I visited this site several months ago and was amused by some of the arguments about notarized documents, surname spellings, etc. Now I drop by again, many months later, and find the same thing going on. Let me first identify myself as someone who has been a researcher for more than 30 years of the descendants of Pieter Pieterse Lassen of Dutchess County, New York. You can read my article about this family in the NYG&B Record, July 1998 to April 2000, and there you will find information about Cornelius F. Van Sicklen (as his name appears in the marriage record; Cornelius Van Sicler in his baptismal record) and his sole wife Annatje Lasson (as she appears in baptismal records). I am not going to state what I believe about their descendants, but I would like to make a few comments about some of the things being argued about.
1) Surnames were pretty fluid up until about 1800 because most people in this country were illiterate. Those who wrote baptismal records, church memberships, first communions, marriage records, census enumerations, wills, probate records, court records, land records, in fact anything official, could not ask those involved how they spelled their surnames because they did not know. So the writer just put down a phonetic rendering of what they heard, and they might not be consistent from one document to the next. Some ministers, like the minister at New Hackensack in Dutchess County, were notorious for their creative spellings.

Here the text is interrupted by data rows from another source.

Relaxed structures: MgVGe

In MgVGe, every Mg atom was replaced by Al, Zn or Ag. Each began in the structure of MgVGe, and the atoms and the lattice relaxed within its symmetry.

MgVGe (P4/nmm), relaxed in optPBE-vdW (VASP):
{"group": "P4/nmm", "origin": 2, "cell": {"a": 3.854, "c": 6.832}, "sites": [["Ge", "2c", 0.25, 0.25, 0.2543], ["Mg", "2c", 0.25, 0.25, 0.6594], ["V", "2a", 0.25, 0.75, 0]]}

MgVGe (P4/nmm), relaxed in LDA (VASP):
{"group": "P4/nmm", "origin": 2, "cell": {"a": 3.767, "c": 6.718}, "sites": [["Ge", "2c", 0.25, 0.25, 0.2525], ["Mg", "2c", 0.25, 0.25, 0.6583], ["V", "2a", 0.25, 0.75, 0]]}

MgVGe (P4/nmm), relaxed in r2SCAN+D3(BJ)-ATM (our DFT code):
{"group": "P4/nmm", "origin": 2, "cell": {"a": 3.81, "c": 6.772}, "sites": [["Ge", "2c", 0.25, 0.25, 0.2534], ["Mg", "2c", 0.25, 0.25, 0.659], ["V", "2a", 0.25, 0.75, 0]]}

MgVGe (P4/nmm), relaxed in HSE06 (our DFT code):
{"group": "P4/nmm", "origin": 2, "cell": {"a": 3.81, "c": 6.812}, "sites": [["Ge", "2c", 0.25, 0.25, 0.2509], ["Mg", "2c", 0.25, 0.25, 0.6588], ["V", "2a", 0.25, 0.75, 0]]}

MgVGe (P4/nmm), relaxed in BLYP (SIESTA):
{"group": "P4/nmm", "origin": 2, "cell": {"a": 3.913, "c": 6.891}, "sites": [["Ge", "2c", 0.25, 0.25, 0.2537], ["Mg", "2c", 0.25, 0.25, 0.6594], ["V", "2a", 0.25, 0.75, 0]]}

AlVGe (P4/nmm), relaxed in PBEsol (our DFT code):
{"group": "P4/nmm", "origin": 2, "cell": {"a": 3.836, "c": 6.185}, "sites": [["Al", "2c", 0.25, 0.25, 0.6913], ["Ge", "2c", 0.25, 0.25, 0.2836], ["V", "2a", 0.25, 0.75, 0]]}

AlVGe (P4/nmm), relaxed in optPBE-vdW (VASP):
{"group": "P4/nmm", "origin": 2, "cell": {"a": 3.895, "c": 6.241}, "sites": [["Al", "2c", 0.25, 0.25, 0.6932], ["Ge", "2c", 0.25, 0.25, 0.2858], ["V", "2a", 0.25, 0.75, 0]]}

AlVGe (P4/nmm), relaxed in LDA (VASP):
{"group": "P4/nmm", "origin": 2, "cell": {"a": 3.806, "c": 6.14}, "sites": [["Al", "2c", 0.25, 0.25, 0.6913], ["Ge", "2c", 0.25, 0.25, 0.2831], ["V", "2a", 0.25, 0.75, 0]]}

AlVGe (P4/nmm), relaxed in r2SCAN+D3(BJ)-ATM (our DFT code):
{"group": "P4/nmm", "origin": 2, "cell": {"a": 3.837, "c": 6.185}, "sites": [["Al", "2c", 0.25, 0.25, 0.6908], ["Ge", "2c", 0.25, 0.25, 0.2852], ["V", "2a", 0.25, 0.75, 0]]}

AlVGe (P4/nmm), relaxed in HSE06 (our DFT code):
{"group": "P4/nmm", "origin": 2, "cell": {"a": 3.853, "c": 6.175}, "sites": [["Al", "2c", 0.25, 0.25, 0.6893], ["Ge", "2c", 0.25, 0.25, 0.2829], ["V", "2a", 0.25, 0.75, 0]]}

AlVGe (P4/nmm), relaxed in BLYP (SIESTA):
{"group": "P4/nmm", "origin": 2, "cell": {"a": 3.97, "c": 6.308}, "sites": [["Al", "2c", 0.25, 0.25, 0.6945], ["Ge", "2c", 0.25, 0.25, 0.285], ["V", "2a", 0.25, 0.75, 0]]}

ZnVGe (P4/nmm), relaxed in PBEsol (our DFT code):
{"group": "P4/nmm", "origin": 2, "cell": {"a": 3.732, "c": 6.296}, "sites": [["Ge", "2c", 0.25, 0.25, 0.2881], ["V", "2a", 0.25, 0.75, 0], ["Zn", "2c", 0.25, 0.25, 0.6829]]}

ZnVGe (P4/nmm), relaxed in optPBE-vdW (VASP):
{"group": "P4/nmm", "origin": 2, "cell": {"a": 3.812, "c": 6.394}, "sites": [["Ge", "2c", 0.25, 0.25, 0.2853], ["V", "2a", 0.25, 0.75, 0], ["Zn", "2c", 0.25, 0.25, 0.6822]]}

ZnVGe (P4/nmm), relaxed in LDA (VASP):
{"group": "P4/nmm", "origin": 2, "cell": {"a": 3.695, "c": 6.243}, "sites": [["Ge", "2c", 0.25, 0.25, 0.2892], ["V", "2a", 0.25, 0.75, 0], ["Zn", "2c", 0.25, 0.25, 0.6837]]}

ZnVGe (P4/nmm), relaxed in r2SCAN+D3(BJ)-ATM (our DFT code):
{"group": "P4/nmm", "origin": 2, "cell": {"a": 3.739, "c": 6.314}, "sites": [["Ge", "2c", 0.25, 0.25, 0.2875], ["V", "2a", 0.25, 0.75, 0], ["Zn", "2c", 0.25, 0.25, 0.6816]]}

ZnVGe (P4/nmm), relaxed in HSE06 (our DFT code):
{"group": "P4/nmm", "origin": 2, "cell": {"a": 3.748, "c": 6.374}, "sites": [["Ge", "2c", 0.25, 0.25, 0.2837], ["V", "2a", 0.25, 0.75, 0], ["Zn", "2c", 0.25, 0.25, 0.6791]]}

ZnVGe (P4/nmm), relaxed in BLYP (SIESTA):
{"group": "P4/nmm", "origin": 2, "cell": {"a": 3.863, "c": 6.481}, "sites": [["Ge", "2c", 0.25, 0.25, 0.2859], ["V", "2a", 0.25, 0.75, 0], ["Zn", "2c", 0.25, 0.25, 0.6841]]}

AgVGe (P4/nmm), relaxed in PBEsol (our DFT code):
{"group": "P4/nmm", "origin": 2, "cell": {"a": 3.792, "c": 6.552}, "sites": [["Ag", "2c", 0.25, 0.25, 0.6701], ["Ge", "2c", 0.25, 0.25, 0.2679], ["V", "2a", 0.25, 0.75, 0]]}

AgVGe (P4/nmm), relaxed in optPBE-vdW (VASP):
{"group": "P4/nmm", "origin": 2, "cell": {"a": 3.911, "c": 6.596}, "sites": [["Ag", "2c", 0.25, 0.25, 0.6664], ["Ge", "2c", 0.25, 0.25, 0.2555], ["V", "2a", 0.25, 0.75, 0]]}

AgVGe (P4/nmm), relaxed in LDA (VASP):
{"group": "P4/nmm", "origin": 2, "cell": {"a": 3.749, "c": 6.503}, "sites": [["Ag", "2c", 0.25, 0.25, 0.6719], ["Ge", "2c", 0.25, 0.25, 0.271], ["V", "2a", 0.25, 0.75, 0]]}

AgVGe (P4/nmm), relaxed in r2SCAN+D3(BJ)-ATM (our DFT code):
{"group": "P4/nmm", "origin": 2, "cell": {"a": 3.858, "c": 6.498}, "sites": [["Ag", "2c", 0.25, 0.25, 0.6657], ["Ge", "2c", 0.25, 0.25, 0.2563], ["V", "2a", 0.25, 0.75, 0]]}

AgVGe (P4/nmm), relaxed in HSE06 (our DFT code):
{"group": "P4/nmm", "origin": 2, "cell": {"a": 3.899, "c": 6.494}, "sites": [["Ag", "2c", 0.25, 0.25, 0.6636], ["Ge", "2c", 0.25, 0.25, 0.2465], ["V", "2a", 0.25, 0.75, 0]]}

AgVGe (P4/nmm), relaxed in BLYP (SIESTA):
{"group": "P4/nmm", "origin": 2, "cell": {"a": 4.072, "c": 6.553}, "sites": [["Ag", "2c", 0.25, 0.25, 0.6666], ["Ge", "2c", 0.25, 0.25, 0.2408], ["V", "2a", 0.25, 0.75, 0]]}

AgVGe (P4/nmm), held on the lattice of MgVGe, relaxed in r2SCAN (our DFT code):
{"group": "P4/nmm", "origin": 2, "cell": {"a": 3.828, "c": 6.803}, "sites": [["Ag", "2c", 0.25, 0.25, 0.6658], ["Ge", "2c", 0.25, 0.25, 0.2575], ["V", "2a", 0.25, 0.75, 0]]}

AgVGe (P4/nmm), held on the lattice of MgVGe, relaxed in PBEsol (our DFT code):
{"group": "P4/nmm", "origin": 2, "cell": {"a": 3.807, "c": 6.783}, "sites": [["Ag", "2c", 0.25, 0.25, 0.6706], ["Ge", "2c", 0.25, 0.25, 0.2653], ["V", "2a", 0.25, 0.75, 0]]}

AgVGe (P4/nmm), held on the lattice of MgVGe, relaxed in optPBE-vdW (VASP):
{"group": "P4/nmm", "origin": 2, "cell": {"a": 3.854, "c": 6.832}, "sites": [["Ag", "2c", 0.25, 0.25, 0.6656], ["Ge", "2c", 0.25, 0.25, 0.2594], ["V", "2a", 0.25, 0.75, 0]]}

AgVGe (P4/nmm), held on the lattice of MgVGe, relaxed in LDA (VASP):
{"group": "P4/nmm", "origin": 2, "cell": {"a": 3.767, "c": 6.718}, "sites": [["Ag", "2c", 0.25, 0.25, 0.6727], ["Ge", "2c", 0.25, 0.25, 0.2686], ["V", "2a", 0.25, 0.75, 0]]}

AgVGe (P4/nmm), held on the lattice of MgVGe, relaxed in r2SCAN+D3(BJ)-ATM (our DFT code):
{"group": "P4/nmm", "origin": 2, "cell": {"a": 3.81, "c": 6.772}, "sites": [["Ag", "2c", 0.25, 0.25, 0.6654], ["Ge", "2c", 0.25, 0.25, 0.2598], ["V", "2a", 0.25, 0.75, 0]]}

AgVGe (P4/nmm), held on the lattice of MgVGe, relaxed in HSE06 (our DFT code):
{"group": "P4/nmm", "origin": 2, "cell": {"a": 3.81, "c": 6.81}, "sites": [["Ag", "2c", 0.25, 0.25, 0.6627], ["Ge", "2c", 0.25, 0.25, 0.2532], ["V", "2a", 0.25, 0.75, 0]]}

AgVGe (P4/nmm), held on the lattice of MgVGe, relaxed in BLYP (SIESTA):
{"group": "P4/nmm", "origin": 2, "cell": {"a": 3.913, "c": 6.891}, "sites": [["Ag", "2c", 0.25, 0.25, 0.663], ["Ge", "2c", 0.25, 0.25, 0.2524], ["V", "2a", 0.25, 0.75, 0]]}

Relaxed structures: Fm-3m SrF2(110) on Imma MgB7(010)

2 cells of SrF2(110) on 1 of MgB7(010), with [001] along [100]; the film is strained by +3.1% and −0.9% in the plane and −0.9% along its normal. The learned potential PET-MAD placed the film on the substrate, for up to three pairs of terminations. DFT then relaxed up to 6 Å on each side of the interface, with the rest of the substrate held and the rest of the film rigid, and the same atoms of each slab alone.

2) Those individuals who were literate were not consistent themselves. Shakespeare, for example, used over a dozen different versions of his surname. My own immigrant ancestor, Pieter Pieterse Lassen, used Lassen, Lassing, Lassingh, and more, with variations in his given name as well. It didn't matter to them because, in a small population, everyone knew who they were.
3) We don't know exactly how they pronounced their surnames. This is why Lassing, the most common spelling in the 1700's and probably pronounced something like Law-sing, became Lawson and Lossing in the 1800's. With the adoption of English pronunciations, Lassing would have been pronounced Lass-ing, and this was probably not how they said their name.
4) Much has been made of the various notarized documents as somehow being "better" or "more valid" than other items. This is simply not the case. I can swear to anything and find someone to notarize it. Also, the people involved may have truly believed what they stated, but just having it notarized does not make it true. Fanny Kelley says she knew her grandfather Cornelius Van Sicklen, and she probably did, but she was born in 1837 and he died in 1850, her grandmother in 1849. So she was still very young when she knew him and very old when she documented her recollections. Is it any wonder that her memory might be a little hazy?
5) As for the notarized transcription of the family Bible, even that is open to question. Yes, the notary probably compared the Bible to the transcript and attested to the transcript's accuracy by affixing his seal. However, I have two questions that no one seems to have considered. When was the Bible published, and what is the first family date it contains? If the family data predates the publication of the Bible, then it is not a primary source. The information has been written from someone's memory. While it may be correct, it must now be recognized that it is open to question.
Anyways, I just had to put in my two-cents' worth. I hate to see so much time being spent on trivialities such as the "correct" spelling of 18th century names when there is no such thing.